Since we are leaving the state of Utah behind, I might explain briefly that the word Deseret which I have twice used means the honey bee. The beehive is the symbol of Utah, and appears on the state crest; in the old days on the Utah Hotel, they used to light up a beehive on the roof every night. Many dictionaries do not contain the word Deseret.
When the train passed Promontory, we rolled by the spot where the first transcontinental railway was joined, and to borrow a Canadian Pacific phrase, it was the Craigellachie of the States. The Central Pacific and the Union Pacific -met here, and in due course, the Southern Pacific took over the line from Ogden.
We slowed down, and for a long time crossed Salt Lake on a fill. This short cut over the bounding main is a great saving compared with the old route around the top of the lake. Then finally we got right out on the water, and were slowed down to a 30-mile-an-hour speed. Heavy trains are not allowed to go faster, but the streamliners, being lighter, can step up to 45, and do. On and on and on you go over the water, with the mountains on the western shore getting no closer. Clear air makes a bum out of you when you try to judge distances. You give yourself ten minutes at the most to get over there, and it's an hour if it's a minute before you get among those rocks again. It is only single track over the salty water, and trains run on a block. The second section of our Overland could be seen away behind us, proceeding cautiously. There are no curves. The railway just keeps right on plugging ahead, and you tend to tire, after the novelty passes, of this dead world. Finally we hit solid land, and on the dreary flats there we saw huge saline stretches. The old German dining car steward who had been on the run over 30 years said that he could remember when there was water there.

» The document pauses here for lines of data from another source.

According to ML-r²SCAN, amorphous Cr52Al48 oxynitride with 35% N (remark: a learned potential made the glass) has a static dielectric constant of 13.8.

According to ML-r²SCAN, 56ZnO–44SiO2 glass (mol%) (remark: a learned potential made the glass) has a static dielectric constant of 8.0.

According to ML-r²SCAN, 78La2O3–22Sc2O3 glass (mol%) (remark: a learned potential made the glass) has a static dielectric constant of 25.6.

At the ML-r²SCAN level, 57.5Lu2O3–42.5PbO glass (mol%) (remark: a learned potential made the glass) shows a static dielectric constant of 17.6.

According to ML-r²SCAN, 38.2CaO–15.6B2O3–24.3SiO2–22BaO glass (mol%) (remark: a learned potential made the glass) has a static dielectric constant of 9.8.

At the ML-r²SCAN level, amorphous Sc60Nb40 oxide (remark: a learned potential made the glass) shows a static dielectric constant of 23.0.

According to ML-r²SCAN, Si40S35Te25 glass (remark: a learned potential made the glass) has a static dielectric constant of 7.01.

According to ML-r²SCAN, Ge11Se78Te11 glass (remark: a learned potential made the glass) has a static dielectric constant of 10.6.

At the ML-r²SCAN level, 67SiO2–11.7La2O3–21.2SrO glass (mol%) (remark: a learned potential made the glass) shows a static dielectric constant of 9.9.

According to ML-r²SCAN, amorphous Ag44Si53Ta3 (remark: a learned potential made the glass) has a static dielectric constant of 18.6.

According to ML-r²SCAN, amorphous Zr60Ta29Si11 oxide (remark: a learned potential made the glass) has a static dielectric constant of 19.2.

At the ML-r²SCAN level, 60GeO2–40SiO2 glass (mol%) (remark: a learned potential made the glass) shows a static dielectric constant of 4.79.

At the ML-r²SCAN level, amorphous Ti48Al46Ta6 oxide (remark: a learned potential made the glass) shows a static dielectric constant of 17.7.

According to ML-r²SCAN, 22.2In2O3–35.3SnO2–34ZnO–8.5Al2O3 glass (mol%) (remark: a learned potential made the glass) has a static dielectric constant of 14.4.

At the ML-r²SCAN level, Ga0.7La0.3O1.265N0.156 glass (remark: a learned potential made the glass) shows a static dielectric constant of 16.1.

At the ML-r²SCAN level, 91.3ZnO–6Ta2O5–2.7In2O3 glass (mol%) (remark: a learned potential made the glass) shows a static dielectric constant of 14.6.

According to ML-r²SCAN, 59SiO2–41GeO2 glass (mol%) (remark: a learned potential made the glass) has a static dielectric constant of 4.44.

According to ML-r²SCAN, Si0.78Te0.22O0.478N1.015 glass (remark: a learned potential made the glass) has a static dielectric constant of 9.5.

According to ML-r²SCAN, 61MgO–39TeO2 glass (mol%) (remark: a learned potential made the glass) has a static dielectric constant of 13.2.

According to ML-r²SCAN, amorphous P61Al21Zr18 oxide (remark: a learned potential made the glass) has a static dielectric constant of 6.31.

At the ML-r²SCAN level, Y0.64Si0.36O0.788N0.595 glass (remark: a learned potential made the glass) shows a static dielectric constant of 16.5.

According to ML-r²SCAN, 58.4HfO2–29.2ZrO2–12.4Al2O3 glass (mol%) (remark: a learned potential made the glass) has a static dielectric constant of 18.3.

According to ML-r²SCAN, 83.1SiO2–9.3Ta2O5–7.7MgO glass (mol%) (remark: a learned potential made the glass) has a static dielectric constant of 5.55.

At the ML-r²SCAN level, Mg80H20 glass (density 2.391 g/cm³) (remark: a learned potential made the glass) shows a static dielectric constant of 14.5.

At the ML-r²SCAN level, 83GeO2–17Sc2O3 glass (mol%) (remark: a learned potential made the glass) shows a static dielectric constant of 9.8.

At the ML-r²SCAN level, amorphous Zr93Ti7 oxide (remark: a learned potential made the glass) shows a static dielectric constant of 24.4.

According to ML-r²SCAN, 74SrO–18CaO–8GeO2 glass (mol%) (remark: a learned potential made the glass) has a static dielectric constant of 13.6.

At the ML-r²SCAN level, 73Nb2O5–27Bi2O3 glass (mol%) (remark: a learned potential made the glass) shows a static dielectric constant of 26.7.

According to ML-r²SCAN, Hf0.94Y0.06O1.222N0.499 glass (remark: a learned potential made the glass) has a static dielectric constant of 22.7.

At the ML-r²SCAN level, 46Y2O3–54ZrO2 glass (mol%) (remark: a learned potential made the glass) shows a static dielectric constant of 20.5.

At the ML-r²SCAN level, amorphous Pb51Ge35W14 oxide (remark: a learned potential made the glass) shows a static dielectric constant of 16.1.

According to ML-r²SCAN, 67.4SiO2–10.5B2O3–16.3TiO2–5.8Nb2O5 glass (mol%) (remark: a learned potential made the glass) has a static dielectric constant of 5.49.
# Estimates from a network trained on simulations

With ML-r2SCAN and r2SCAN+rVV10, we obtain for monoclinic LiFeBr4 (P21/c) an optical permittivity ε_opt of 3.87.

Calculations on monoclinic CaMgIrAl (C2/m) with ML-DFT (r2SCAN) yield an ω_p of 3.90 eV.

With ML-DFT (r2SCAN), we obtain for the (100) face of orthorhombic HfSn5O12 (Cmmm) a valence band maximum below the vacuum level of 7.67 eV.

Calculations on orthorhombic InS(010) grown on orthorhombic Sn2S3(001) with ML-r2SCAN+rVV10 (remark: this method failed a lab check) yield an ideal work of separation (W_sep) of 0.34 J/m².

Calculations on a-ZrO2 covered by largely disordered PtY with ML-DFT (r2SCAN) (remark: a learned potential made the glass) yield a work of separation with slabs frozen at the interface geometry of 4.14 J/m².

Calculations on monoclinic Cu5Au2Zn4 (C2/m) with ML-DFT (r2SCAN) yield an E_f of -0.10 eV/atom.

Calculations on Ir(111) on a Ga2O3(100) (β-gallia type) substrate with ML-r2SCAN+rVV10 with HSE06 band edges yield an n-type Schottky barrier of 0.96 eV.

Calculations on N_O in monoclinic indium tantalate (InTaO4) (P2/c) with ML-r2SCAN with HSE06 band edges (remark: further charges may be stable) yield a transition level ε(0/1-) measured from the VBM of 2.29 eV.

With an ML model of a learned potential, we obtain for amorphous As77Y15Al8 oxynitride with 8% N a mass density of 3.94 g/cm³.

With ML-r2SCAN+rVV10, we obtain for the (11-2) face of monoclinic SiSSe (P21/m) a surface energy of 0.19 J/m².

With ML-DFT (r2SCAN), we obtain for triclinic Ac3Ga5SnO14 (P-1) a κ_L (avg., isotopically pure, 300 K, r2SCAN-BTE) of 2.20 W/(m K).

Calculations on tetragonal NaZn2GaSe4 (I-42m) with ML-DFT (r2SCAN) yield an E_f of -0.89 eV/atom.

Calculations on rhombohedral Mo4O4(OH)2Se (R-3m) with ML-G0W0 with spin-orbit coupling yield an estimated VBM–CBM gap of 2.16 eV.

Calculations on V_Ge in orthorhombic ordered Ba0.5Ca1.5Ge (Pmc21) (growth conditions giving the lowest defect formation energy) with ML-r2SCAN with HSE06 band edges (remark: further charges may be stable) yield a defect formation energy at mid-gap of 0.38 eV.

With ML-HSE06 with spin–orbit coupling, we obtain for the interface of Si0.84375Ge0.15625 with In0.6875Ga0.3125As, coherently strained to (001)-oriented GaAs0.1875Sb0.8125 (remark: this method failed a lab check) a conduction band step from the first layer to the second layer of 0.05 eV.

Calculations on the interface of Al0.8125Ga0.1875As with Si0.1875Ge0.8125, coherently strained to (001)-oriented GaAs with ML-HSE06 with spin–orbit coupling (remark: this method failed a lab check) yield a valence band step from the second layer to the first layer of -0.95 eV.

With an ML model of a dielectric-dependent hybrid with spin–orbit coupling, we obtain for the interface of SrSnO3 with Ba0.5Sr0.5HfO3, coherently strained to (001)-oriented LaScO3 (remark: this method failed a lab check) a valence band step from the second layer to the first layer of -0.15 eV.

Calculations on the interface of β-AlGaO3 with β-Al0.75Ga1.25O3, coherently strained to (010)-oriented β-Al0.25In0.5Ga1.25O3 with an ML model of a dielectric-dependent hybrid with spin–orbit coupling (remark: this method failed a lab check) yield a valence band step from the second layer to the first layer of -0.03 eV.

Calculations on cubic GaHfOs2 (Fm-3m) with ML-DFT (r2SCAN) yield a modulus of elasticity in shear of 103 GPa.

With ML-r2SCAN+rVV10 with HSE06 band edges, we obtain for R-3c AlF3(10-14) on F-43m InAs(110), fit 3 a valence band step from the substrate to the film of -6.89 eV.

With ML-DFT (r2SCAN), we obtain for a pair of Os_Si and Si_Os antisite defects in tetragonal PuOs2Si2 (I4/mmm) (charge: 0) a ΔE for site exchange of a nearby atom pair of 3.33 eV.

With ML-HSE06 with spin–orbit coupling, we obtain for the interface of In0.3125Ga0.6875As0.3125Sb0.6875 with AlAs0.5Sb0.5, coherently strained to (001)-oriented GaAs (remark: this method failed a lab check) a conduction band step from the first layer to the second layer of 0.06 eV.

Calculations on Hf_Si in monoclinic silicon disulfide (SiS2) (P21/c) with ML-r2SCAN with HSE06 band edges (remark: further charges may be stable) yield a transition level ε(1+/0) measured from the VBM of 0.22 eV.

Calculations on amorphous Si51Y37Sc12 oxynitride with 5% N with ML-DFT (r2SCAN) (remark: a learned potential made the glass) yield an estimated E_g including tail states of 4.12 eV.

Then the train ran through country that wasn't rough enough to be interesting, and not inhabited - enough to cause any untoward gaping. In a word, it bored me. But we finally came to a stop, and it was Montello, Nevada. No matter what a dump it was, I Jumped out, camera in hand, and photographed the pool hall. I had touched Nevada soil, I had photographed my first Nevada landscape - the pool room was the only thing I could snipe at - and the day was a success.